From Library Journal
Just as the authors predicted, the Internet bubble has burst. Brothers who founded the business and high-tech magazine Red Herring, they had issued a warning in their prior book, The Internet Bubble: Inside the Overvalued World of High-Tech Stocks and What You Need To Know To Avoid the Coming Shakeout (LJ 11/1/99), which analyzed 133 Internet-related businesses and advised investors who held these stocks to sell. Of course, no one listened. Examining the charts and calculations of the same 133 overvalued companies for this edition, the authors discovered that every company has indeed lost value. Here, they delve deeper into how individual investors lost significant amounts of money, showing that venture capitalists, entrepreneurs, investment bankers, and those who underwrite companies had access to "insider" information and were thus able to capitalize on speculative initial public offerings (IPOs) while pushing unproven companies onto the unsuspecting average retail investor. Despite these findings, the authors remain bullish, arguing that the emergence of new technology has created interesting growth investment opportunities and that the "high-tech industry still has a great future that investors can profit from if they know where to look." Recommended for business collections in public libraries. Bellinda Wise, Nassau Community Coll.

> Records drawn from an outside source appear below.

{"compound": "TaNb2Te5", "space_group": "C2/m", "method": "r²SCAN+rVV10", "calculated density [g/cm^3]": 7.81, "energy above the convex hull of competing phases [meV atom⁻¹]": 10, "E_coh [eV per atom]": 4.80, "DOS at the Fermi level [per eV per atom]": 0.33}
{"compound": "Au3BO4", "space_group": "C2", "method": "DFT-HSE06", "computed direct gap E_g^dir [eV]": 1.96}
{"compound": "NaPb2BiTeSe3", "space_group": "No. 47", "method": "r²SCAN+rVV10", "calculated density [g/cm^3]": 7.34, "energy above the convex hull of competing phases [meV atom⁻¹]": 89, "E_coh [eV per atom]": 3.19, "DOS at the Fermi level [per eV per atom]": 0.04}
{"compound": "Ti2Mn3Si", "space_group": "R-3m", "method": "DFT-r2SCAN", "calculated density [g/cm^3]": 5.91, "DOS at the Fermi level [per eV per atom]": 0.582}
{"compound": "(2 1 0) Co3NiAlSi3 surface", "space_group": "No. 1", "system": "NM calculation", "method": "DFT-r2SCAN", "surface energy per unit area [J/m^2]": 2.15}
{"compound": "LaRuF7", "space_group": "No. 19", "method": "r²SCAN+rVV10", "V/N [Å^3/atom]": 12.9}
{"compound": "NiGe2O6", "space_group": "No. 136", "method": "r²SCAN+U", "magnetization M [Bohr magnetons per atom]": 0.00}
{"compound": "Ta2Ni4Ir3Se", "space_group": "No. 119", "method": "r²SCAN+rVV10", "V/N [Å^3/atom]": 14.4}
{"compound": "lanthanum(III) oxide (La2O3)", "space_group": "No. 167", "system": "(10-10) surface", "method": "DFT-r2SCAN", "surface energy per unit area [J/m^2]": 0.98}
{"compound": "Mg2Ga2O3", "space_group": "No. 8", "method": "DFT-r2SCAN", "magnetization M [Bohr magnetons per atom]": 0.00}
{"compound": "BiMnO3", "space_group": "P21/c", "method": "r²SCAN+U", "V/N [Å^3/atom]": 12.2}
{"compound": "(10-13) La2Be2GaGe surface", "space_group": "No. 186", "method": "DFT-r2SCAN", "surface energy per unit area [J/m^2]": 1.17}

Computed values

[DFT-LDA] MoNiSi2 [P4/nmm]: atomic volume = 12.6 Å³/atom
[r2SCAN meta-GGA] TiSn2C3 [P6_3mc]: atomic volume = 15.1 Å³/atom
[HSE06 hybrid DFT] CaSrSb2As2 [Pm]: computed VBM–CBM gap = 0.00 eV
[HSE06 hybrid DFT] InAlPAs [Pmm2], uniaxial strain ε = +1.5% along [001]: distance from arsenic to the furthest atom in its first coordination sphere = 2.613 Å, ⟨ε_⊥⟩ = -0.493 %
Calculated properties

With r2SCAN meta-GGA, we obtain for HP-bismuth(III) oxide ((0001) plane strained biaxially by +0.8%) an energy relative to the unstrained cell of 0.719 meV/atom and a mean in-plane stress, positive in tension of 0.866 GPa.

With r2SCAN meta-GGA, we obtain for InGa$_{5}$B$_{2}$Sb$_{8}$ (R3m) ([11$\bar{2}$0] axis strained uniaxially by -1%) an energy relative to the unstrained cell of 0.779 meV/atom and a uniaxial stress, positive in tension of -0.935 GPa.

Calculations on wurtzite gallium(III) phosphide (+1.5% (11$\bar{2}$0) biaxial strain, out-of-plane dimension fixed) with GFN1-xTB (tight binding) yield an energy relative to the unstrained cell of 5.128 meV/atom and a mean in-plane stress, positive in tension of 2.342 GPa.

With r2SCAN+SOC, we obtain for In$_{2}$Al$_{2}$NP$_{3}$ (Pmm2) (uniaxial strain ∥ [010]: +3%, transverse dimensions constant) an energy relative to the unstrained cell of 9.423 meV/atom and a uniaxial stress, positive in tension of 4.891 GPa.

Calculations on potassium calcium bromide (Cmcm) ((001) plane strained biaxially by -1.5%) with r2SCAN meta-GGA yield an energy relative to the unstrained cell of 1.834 meV/atom and a mean in-plane stress, positive in tension of -0.622 GPa.

With PET-OMAD-S+D3(BJ) (machine-learned potential), we obtain for GaAl$_{4}$P$_{5}$ (I$\bar{4}$) ((001) plane strained biaxially by +1.6%) an energy relative to the unstrained cell of 3.636 meV/atom and a mean in-plane stress, positive in tension of 1.829 GPa.

With PET-MAD-S 1.6 (machine-learned potential), we obtain for Y$_{2}$In$_{2}$AlN$_{5}$ (R$\bar{3}$m) (+4.5% [0001]/[11$\bar{2}$0] shear strain) an energy relative to the unstrained cell of 7.256 meV/atom and a shear stress of 4.149 GPa.

With GFN1-xTB (tight binding), we obtain for InB3N4 (P-43m) (+2% biaxial strain in the (111) plane, other dimensions held) an energy relative to the unstrained cell of 11.50 meV/atom and a mean in-plane stress, positive in tension of 10.76 GPa.

Calculations on Cd$_{3}$HgS$_{2}$Te$_{2}$ (P3m1) ([0001] axis strained uniaxially by +2%) with AM05 yield an energy relative to the unstrained cell of 2.169 meV/atom and a uniaxial stress, positive in tension of 1.203 GPa.

With r2SCAN meta-GGA, we obtain for Cu$_{2}$Al$_{2}$S$_{3}$Te (C2) (+2.25% (100) biaxial strain, out-of-plane dimension fixed) an energy relative to the unstrained cell of 9.973 meV/atom and a mean in-plane stress, positive in tension of 3.291 GPa.

Calculations on tetragonal zircon BVO (I4$_{1}$/amd) (uniaxial strain ∥ [001]: +4.5%, transverse dimensions constant) with revTPSS yield an energy relative to the unstrained cell of 21.74 meV/atom and a uniaxial stress, positive in tension of 10.37 GPa.

With SevenNet-l3i5 (machine-learned potential), we obtain for AgAuBaF6 (C2, No. 5) (+2.25% shear strain between [001] and [010]) an energy relative to the unstrained cell of 0.058 meV/atom and a shear stress of 0.043 GPa.

With SCAN, we obtain for Mg$_{5}$SeTe$_{4}$ (I$\bar{4}$m2) (-3% (001) biaxial strain, out-of-plane dimension fixed) an energy relative to the unstrained cell of 16.73 meV/atom and a mean in-plane stress, positive in tension of -2.951 GPa.

With GGA-PBEsol, we obtain for cubic BAs (F-43m) (+0.8% uniaxial strain along [110]) an energy relative to the unstrained cell of 0.801 meV/atom and a uniaxial stress, positive in tension of 2.394 GPa.

Calculations on SrH$_{2}$PbO$_{2}$BrCl (Cm) (uniaxial strain ∥ [100]: +3%, transverse dimensions constant) with MS0 yield an energy relative to the unstrained cell of 1.676 meV/atom and a uniaxial stress, positive in tension of 1.193 GPa.

Calculations on CoPt$_{8}$ (I4/mmm) (+1.5% (001) biaxial strain, out-of-plane dimension fixed) with MEAM (force field) yield an energy relative to the unstrained cell of 11.35 meV/atom and a mean in-plane stress, positive in tension of 7.880 GPa.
Calculated properties

rhombohedral Li₄Ag₂PbBi [R3m] by DFT (PBEsol) → cell volume per atom 18.6 Å^3/atom
orthorhombic Sc₃YGaN₅ [Cmcm] by DFT (PBEsol) → cell volume per atom 11.6 Å^3/atom
half-Heusler ScAuSn [F-43m] by r2SCAN meta-GGA → cell volume per atom 22.5 Å^3/atom [lab value: volume = 22.04 Å³/atom (diffraction)]
B2 FeRh [Pm3̄m] by DFT (PBEsol) → cell volume per atom 13.0 Å^3/atom [lab value: volume = 13.41 Å³/atom (diffraction)]
tetragonal GeSc₂S₄ [I4̄m2] by DFT-LDA → cell volume per atom 19.3 Å^3/atom
cubic Co₃Cu [Pm3̄m] by MEAM (force field) → cell volume per atom 11.4 Å^3/atom
monoclinic MgGa₂SnN₄ [Pm] by DFT (PBEsol) → cell volume per atom 12.6 Å^3/atom
monoclinic Al₅InAs₅P [Cm] by GFN1-xTB (tight binding) → cell volume per atom 22.2 Å^3/atom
[GGA-PBEsol] BaCaCdSb2 in Cmc21: Hill-averaged shear modulus GH = 23.87 GPa, isotropic Young's modulus in the Voigt–Reuss–Hill (VRH) scheme = 59.24 GPa, isotropic Poisson ratio (VRH) = 0.241, longitudinal wave velocity of the polycrystalline aggregate = 3.552 km s⁻¹, aggregate shear-wave velocity VS = 2.075 km s⁻¹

Lib., Garden City, NY
Copyright 2001 Reed Business Information, Inc.
From Booklist
The Perkins brothers, who are the force behind the high-technology business journal
Red Herring, have re-tooled
The Internet Bubble: Inside the Overvalued World of High-Tech Stocks--and
What You Need to Know to Avoid the Coming Shakeout (1999), in which they warned that "every one of the 133 public Internet companies is overvalued" and advised anyone holding any of those stocks that "it's time to sell." Now that all but 10 of those 133 companies have lost significant value, the Perkinses explain how they expect the Internet sector ultimately to recover--this time without the speculative frenzy--and provide performance data and guidelines for determining which companies are poised to rebound. Little has changed, though, in this update on the role that venture capitalists and investment bankers have played on the Internet, the investment risk posed by biotechnology stocks, and the risks of getting caught up in the frenzy of initial public stock offerings. Because of the original accuracy and the timeliness, demand for this revision is guaranteed.